Other Titles • Aguirre: The Wrath of God (1977) • Aguirre, der Zorn Gottes
Synopses for Aguirre: The Wrath of God (1973)
1.
Quite simply a great movie, one whose implacable portrait of ruthless greed and insane ambition becomes more pertinent every year. The astonishing Klaus Kinski plays Don Lope de Aguirre, a brutal conquistador who leads his soldiers into the Amazon jungle in an obsessive quest for gold. The story is of the expedition's relentless degeneration into brutality and despair, but the movie is much more than its plot. Director Werner Herzog strove, whenever possible, to replicate the historical circumstances of the conquistadors, and the sheer human effort of traveling through the dense mountains and valleys of Brazil in armor creates a palpable sense of struggle and derangement. This sense of reality, combined with Kinski's intensely furious performance, makes Aguirre, the Wrath of God a riveting film. Its unique emotional power is matched only by other Herzog-Kinski collaborations like Fitzcarraldo and Woyzek. --Bret Fetzer
2.
Based on the journals of Brother Gaspar de Carvajal, AGUIRRE, THE WRATH OF GOD is director Werner Herzog's hallucinatory tale of Spanish colonialists searching for El Dorado, the legendary city of gold, in 16th-century Peru. When the travellers reach an impasse, a scouting party is assembled to search for any traces of the mythical empire. As they attempt to forge their way through the dense jungle, more and more of the party falls ill while their ruthless leader, Don Lope de Aguirre (Klaus Kinski), grows increasingly insane.
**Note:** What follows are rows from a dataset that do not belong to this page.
Computed values

Formula; Space group; System; Functional; Remark; Result; observed
D019 YMg3; -; substitutional Al on the Mg site, 1 in every 18 substituted; DFT-r2SCAN; -; "unit-cell parameter a 6.646 Å; unit-cell parameter c 5.128 Å; average of the 12 shortest interatomic distances from the doping site 3.231 Å; per-atom volume change ΔV/V_0 -1.700 %"; -
Sc3SnO; P4/mbm; (100) surface, 6.2 Å film; DFT-r2SCAN; -; E_vac − E_F 2.67 eV; -
GaLaSrO4(100) slab; I4mm, No. 107; d_slab = 7.7 Å; DFT-PBEsol; -; E_vac − E_VBM 4.63 eV; -
PtSbSe; P213; (001) surface, 12.7 Å film; MACE-MPA-0 (machine-learned potential); -; γ_surf 0.44 J m⁻²; -
ScRa2SbO6; Fm-3m, No. 225; substitutional Se on the O site, dopant: Se, 4.17%; DFT-HSE06; -; "average of the 2 shortest interatomic distances from the doping site 2.433 Å; per-atom volume change ΔV/V_0 5.205 %"; -
TiMgN2; Pnma, No. 62; -; DFT-HSE06; -; calculated energy gap 1.67 eV; -
Ni2Co; I4_1/amd, No. 141; -; BEEF-vdW; -; net magnetic moment μ 1.00 Bohr magnetons per atom; -
NaCoNi2O6; C2/m; (100) surface, 9.3 Å film; HSE12s; -; calculated energy gap 1.88 eV; -
tetragonal scheelite VBiO4; I4_1/a, No. 88; substitutional Ag on the vanadium site, 1 in every 4 substituted; DFT-PBEsol; -; substitution energy 11.14 eV; -
chalcopyrite GaAgS2; I-42d, No. 122; substitutional In on the Ga site, 1 in every 8 substituted; RS-DDH; -; "calculated largest energy gap near the Fermi level 2.205 eV; calculated energy separation between the highest filled and lowest empty states 2.205 eV"; undoped GaAgS2 (chalcopyrite, I-42d): band gap 2.64 eV (298 K, direct)
Sn2Zr3Sc; P-4m2, No. 115; neutral C in an interstitial position, calculated in a cell of 24 atoms; DFT-r2SCAN; -; average DOS within approximately ±0.4 eV of the Fermi level 0.683 states/eV per atom; -
PdCoTi4(101) slab; P4/mmm, No. 123; d_slab = 11.4 Å; r2SCAN+rVV10; -; "average DOS within approximately ±0.2 eV of the Fermi level 0.820 states/eV per atom; spin polarization near E_F 10.50 %; maximum local spin moment 1.234 μB"; -
Ir3Zn; P-6m2; (11-20) surface, 6.8 Å film; DFT-PBEsol; -; E_vac − E_F 4.74 eV; -
Sn2V2S5Se3; Cm, No. 8; -; SevenNet-0 (machine-learned potential); doubtful: it includes the strain energy of another functional's geometry; formation energy from the elements -0.56 eV per atom; -
ordered In0.6Ga0.4As(100) slab; C2, No. 5; d_slab = 18.7 Å; DFT-r2SCAN; -; E_vac − E_VBM 4.63 eV; -
Pb7Se3Te4; P1; neutral Te vacancy (site 1 of 4), 42-atom cell, from the pure elements; vdW-DF3-opt1; doubtful: it includes the strain energy of another functional's geometry; formation energy E_f 2.22 eV; -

Simulation summary

formula & symmetry & case & functional & remark & specific surface energy [J m⁻²] \\
\hline
RbScO$_2$ & P6$_3$/mmc, no. 194 & (10$\bar{1}$0) slab & r2SCAN+rVV10 & - & 0.91 \\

Widely considered to be Herzog's finest film, AGUIRRE, which shares much in common with Francis Ford Coppola's APOCALYPSE NOW, highlights the director's visionary approach to filmmaking. Like Coppola's film, accounts of AGUIRRE's shooting are laced with legendary incidents, such as the time Herzog reportedly held a gun to Kinski's head to get him to finish a scene. Whatever transpired between Herzog and Kinski, it made for astonishing cinema, as evidenced by the actor's haunting performance and the entire film's powerfully hypnotic mood.
3.
In the mid-16th century, after annihilating the Incan empire Gonzalo Pizarro (Allejandro Repulles) leads his army of conquistadors over the Andes into the heart of the most savage environment on earth in search of the fabled City of Gold, El dorado. As the soldiers battle starvation, Indians, the forces of nature, and each other, Don Lope de Aguirre (Klaus Kinski), The Wrath Of God, is consumed with visions of conquering all of South America and revolts, leading his own army down a treacherous river on a doomed quest into oblivion.
Featuring a seething, controlled performance from Kinski, this masterpiece from director Werner Herzog is an unforgettable portrait of madness and power.